S1.4.6 Avogadro's law

Avogadro's Law: Equal Volumes, Equal Molecules

You are holding two balloons of the same size—one filled with helium and the other with oxygen. Despite the difference in the types of gases, if the balloons are kept at the same temperature and pressure, they contain the same number of gas molecules.

This surprising fact is explained by Avogadro's Law, a fundamental principle that helps us understand the behavior of gases and their role in chemical reactions.

What is Avogadro's Law?

Definition

Avogadro's law

Avogadro's law states that equal volumes of all gases, measured under the same conditions of temperature and pressure, contain equal numbers of molecules.

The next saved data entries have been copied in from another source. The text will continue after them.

| Crystal | Space group | System | observed | Method | Remark | Result |
|---|---|---|---|---|---|---|
| NbCoCu4 intermetallic | F-43m | - | - | DFT (r2SCAN) | doubtful: a missing or small moment may come from starting with too little spin, or none | incompressibility 196 GPa |
| L12 Al3Ti | - | -1% uniaxial deformation along [110] | - | EAM (force field) | - | lowest ω_opt(Γ) (< 0 if imaginary) 228.4 1/cm |
| lithium sulfide LiS | Fm-3m | - | - | DFT (r2SCAN) | - | density of states N(E) averaged over approximately E_F ± 0.2 eV 0.918 states/eV per atom; mean Fermi velocity ⟨v_F⟩ 4.371 10⁵ m/s; ΔE relative to P63/mmc 480.9 meV per atom |
| GeSSe | - | 2D slab | - | LDA+SOC | - | theoretical VBM–CBM gap 0.00 eV |
| TiNb3Ga4 | Pmm2 | - | - | DFT (r2SCAN) | - | atomic volume 16.4 A^3/atom |
| AuCu3 intermetallic | Pmm2 | - | AuCu3 (Pm-3m): formation enthalpy = -29 kJ/mol (320 K) | DFT (LDA) | doubtful: it includes the strain energy of another functional's geometry | formation enthalpy 0.03 eV per atom |
| copper cobalt rhodium fluoride CuCoRhF6 | P312 | - | - | DFT (r2SCAN) | doubtful: the run may have ended in a false, metastable or unconverged electronic or spin state | formation enthalpy -1.75 eV per atom |
| Hf5Ni3 intermetallic | P4/mmm | - | - | vdW-DF-cx | - | density of states N(E) averaged over approximately E_F ± 0.2 eV 0.877 states/eV per atom |
| TaTiSTe3 | P3m1 | same cell size and shape as ZrTaSTe3 | - | HSEsol | - | theoretical VBM–CBM gap 0.00 eV |
| FeZn5Cd intermetallic | Ama2 | - | - | DFT-PBEsol | - | ρ_calc 7.908 g cm⁻³; average nearest-neighbor distance ⟨d_NN⟩ 2.498 angstrom; cell parameter a 8.213 angstrom; b-axis length 6.676 angstrom; c 7.586 angstrom; d_avg (Zn site to first-shell neighbours) 2.670 angstrom |
| C20H13Br2As | P-1 | - | - | rVV10 | doubtful | electron effective mass 3.11 m_e |
| HfTi3CN3 | P4/mmm | under uniaxial strain of +4.5% in the [110] direction, other dimensions fixed | - | hybrid DFT (HSE06) | - | density of states N(E) averaged over approximately E_F ± 0.2 eV 0.303 states/eV per atom; strain energy E_s 34.31 meV per atom; uniaxial stress σ (positive in tension) 22.95 GPa |
| CClN | R3m | - | CClN (Pmmn): highest zone-centre phonon = 2210 cm⁻¹ (polycrystal, 78 K, Raman) | rVV10 | without LO-TO splitting | maximum zone-center phonon frequency (no LO-TO splitting) 2173 1/cm |
| lanthanum aluminum titanium oxide LaAlTiO5 | C2/c | under biaxial strain of +3% in the (001) plane, other dimensions fixed | - | hybrid DFT (HSE06) | - | theoretical VBM–CBM gap 5.19 eV |
| WRu5Al4 intermetallic | P4/mmm | - | - | PET-OMat-S (machine-learned potential) | - | elastic constant C44 120.0 GPa; ν_VRH 0.302; aggregate compressional wave velocity V_P 5.907 km/s; speed of sound (shear waves, polycrystal) 3.144 km/s; θ_D from the mean sound velocity 435.2 K |
| Mg2Cd2ZnSe5 | R3m | - | - | MACE-MPA-0 (machine-learned potential) | - | Voigt–Reuss–Hill shear modulus 25.99 GPa; polycrystalline Young's modulus (Hill) 68.46 GPa; elastic constant C11 94.85 GPa; elastic constant C12 51.12 GPa; elastic constant C13 40.93 GPa; elastic constant C33 104.9 GPa |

Simulation summary

compound	system	theory	remark	quadrupole coupling C_Q of ²H [MHz]	field-gradient asymmetry η
low-density a-InGaZnO₄ (ρ = 4.75 g/cm³)	H atom (of a hydroxyl; nearest O at 0.982 and 1.80 Å; its O has Ga at 1.96 Å (which has 4 O), In at 2.20 Å (6 O), In at 2.49 Å (6 O)) at interstitial H (charge +1; as a hydroxyl; nearest metals Zn at 2.4 Å, Ga at 2.5 Å, Ga at 2.6 Å, In at 2.8 Å and In at 3.0 Å)	LAK on r²SCAN geometries	such values missed their lab check, which had only other elements; a learned potential made the glass; includes a lasting rearrangement of the glass	0.234	0.07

This principle is grounded in the idea that the volume of a gas depends on the number of particles it contains, regardless of their type or size.

Whether the gas consists of single atoms (e.g., helium, He), diatomic molecules (e.g., oxygen, $O_{2}$ , or larger molecules (e.g., carbon dioxide, $C O_{2}$ , Avogadro's Law holds true.

Mathematical Expression of Avogadro's Law

The relationship described by Avogadro's Law can be expressed mathematically as:

$\frac{V_{1}}{n_{1}} = \frac{V_{2}}{n_{2}}$

Where:

$V_{1}$ and $V_{2}$ are the volumes of two gas samples.
$n_{1}$ and $n_{2}$ are the amounts of gas (in moles) in the respective samples.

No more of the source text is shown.